Document segment:
Isle of Wight Observer:-


Nov 4th 1865:  FASHIONABLE INTELLIGENCE –Colonel and Mrs. J. Temple WEST are expected to arrive at their residence, Berwick Lodge, on Monday, for the winter;  Sir William and Lady MARTINS left Westmont on Thursday, for their town residence, No. 3 Hyde Park Gardens.


Nov 4th 1865:  RYDE FIFTY YEARS AGO – From a work published in 1815:–Ryde, a populous and fashionable village, divided into Upper and Lower, partly built on a pleasant eminence, commanding most attractive prospects towards Gosport and Portsmouth. Here are two good inns and many neat lodging houses. The beach is a beautiful sand, and so gently sloping that at low-water a boat cannot approach within a hundred yards of the quay, in consequence of which passengers are landed in a cart.


Nov 4th 1865:  ST JOHN’S ROAD – The Highway Commissioners have at last commenced repairing this road, and have thrown thereon a quantity of unbroken pebbles, which, in a year’s time, may possibly be in a fit state to pass over.

Problems and tasks:
(a) List, in order, the headings that directly follow the date "Nov 4th 1865:" in the Isle of Wight Observer extracts.
(b) For each statement, answer yes or no as to whether it agrees with the Isle of Wight Observer extracts, and quote the deciding words: (i) Sir William and Lady Martins left Westmont on Thursday. (ii) The work published in 1815 credits Ryde with three good inns. (iii) The pebbles thrown on St John’s Road were unbroken.

Information supplied:
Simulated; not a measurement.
{"formula": "Y9In3C2", "space_group": "P-3m1", "property": "orbital make-up of the electronic states", "method": {"name": "r²SCAN, with Löwdin's projections of the states", "program": "our DFT code", "known_error": "In our tests on 61 crystals, our DFT code and VASP agreed within 0.05 eV on a centre and 1 point on a share nine times in ten, but another choice of orbitals often changes a share by 10 to 60% of itself, and typically moves a centre by 0.1 eV, or by 0.3 for an early metal's d and 0.7 for a metal's p."}, "notes": ["Our DFT code projects the states on free atoms' orbitals, made orthogonal by Löwdin's method, and our own script averages over energy, so counts and shares are approximate.", "A shell's centre is the mean energy of the middle 80% of its filled states, over all its element's atoms, and its marks are the means around their 10% and 90% points. Its count includes its share of the bonds, so a formally empty shell has one too.", "Energies are from the Fermi level, and states are counted down to −17 eV. A shell may have gaps between its marks, so its centre is a mean and needn't be a level. Weight in a distant band can pull a mark far out, and the centre too.", "Densities of states are of both spins, and are converged to about 5%, except beside narrow peaks and in dips. Those at the Fermi level are averaged over about 0.1 eV, so beside a steep edge they take in its tail.", "The rest of the states lies in shells that aren't named, such as most elements' outer s, or in no orbital, as between the atoms. Most metals' empty p shells aren't projected on, so their neighbours' counts and shares take in part of that weight.", "The d shell of Y is wide enough to take in part of the neighbours' states, so its weight in the filled states and at the Fermi level can be too high.", "These states are calculated without spin–orbit coupling, which would split In 5p."], "values": {"filled_shells": {"Y 4d": {"electrons_per_atom": 2.0, "centre_eV": -1.97, "lower_mark_eV": null, "upper_mark_eV": -0.5}, "In 5s": {"electrons_per_atom": 1.2, "centre_eV": -5.76, "lower_mark_eV": -6.3, "upper_mark_eV": -4.5}, "In 5p": {"electrons_per_atom": 2.6, "centre_eV": -1.68, "lower_mark_eV": -3.2, "upper_mark_eV": -1.0}, "C 2p": {"electrons_per_atom": 3.3, "centre_eV": -2.67, "lower_mark_eV": -3.6, "upper_mark_eV": -1.6}}, "states_at_the_fermi_level_per_eV_per_atom": 0.49, "mean_states_per_eV_per_atom_in_ranges_from_the_fermi_level": {"−1.5 to 0 eV": 0.64, "−0.3 to 0 eV": 0.37, "0 to 0.3 eV": 0.75, "0 to 1.5 eV": 0.79}, "shares_at_the_fermi_level_percent": {"Y 4d": 94, "In 5p": 1, "C 2p": 1, "the rest": 4}, "states_at_the_fermi_level_per_eV_per_atom_of_its_element": {"Y 4d": 0.71, "In 5s": 0.001, "In 5p": 0.029, "C 2p": 0.019}}, "structure": {"cell": {"a": 6.94, "c": 8.508}, "sites": [["Y", "3e", 0.5, 0, 0], ["Y", "6i", 0.1704, 0.8296, 0.3287], ["In", "1a", 0, 0, 0], ["In", "2d", "1/3", "2/3", 0.6663], ["C", "2d", "1/3", "2/3", 0.1718]], "relaxed_in": "r²SCAN", "starting_structure": "a calculated one from the Alexandria database"}, "ground_state": {"method": "r²SCAN", "program": "our DFT code", "energy_above_hull_meV_per_atom": 1, "magnetic_order": "none"}, "notes_on_the_results": {"notes": ["Part of Y 4d lies far down, among the s bands, which pull its lower mark down to −5.8 eV, so that isn't given as a value.", "Within 1.5 eV of the Fermi level the density of states, per eV and atom and averaged over about 0.1 eV, is highest (1.64) at −1.15 eV. It stays above half of that from −1.33 to −0.83 eV. Within 1.5 eV of the Fermi level it is lowest (0.069) at −0.55 eV."]}, "run_times": {"this_property": ["Our DFT code, r²SCAN single point with density of states (14 atoms, 144 k-points, 968-point k-mesh for the density of states): 24 s on 16 vCPUs (AMD EPYC)."]}}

Task-by-task results:
(a) FASHIONABLE INTELLIGENCE; RYDE FIFTY YEARS AGO; ST JOHN’S ROAD

(b) (i) Yes: "Sir William and Lady MARTINS left Westmont on Thursday". (ii) No: "Here are two good inns". (iii) Yes: "a quantity of unbroken pebbles".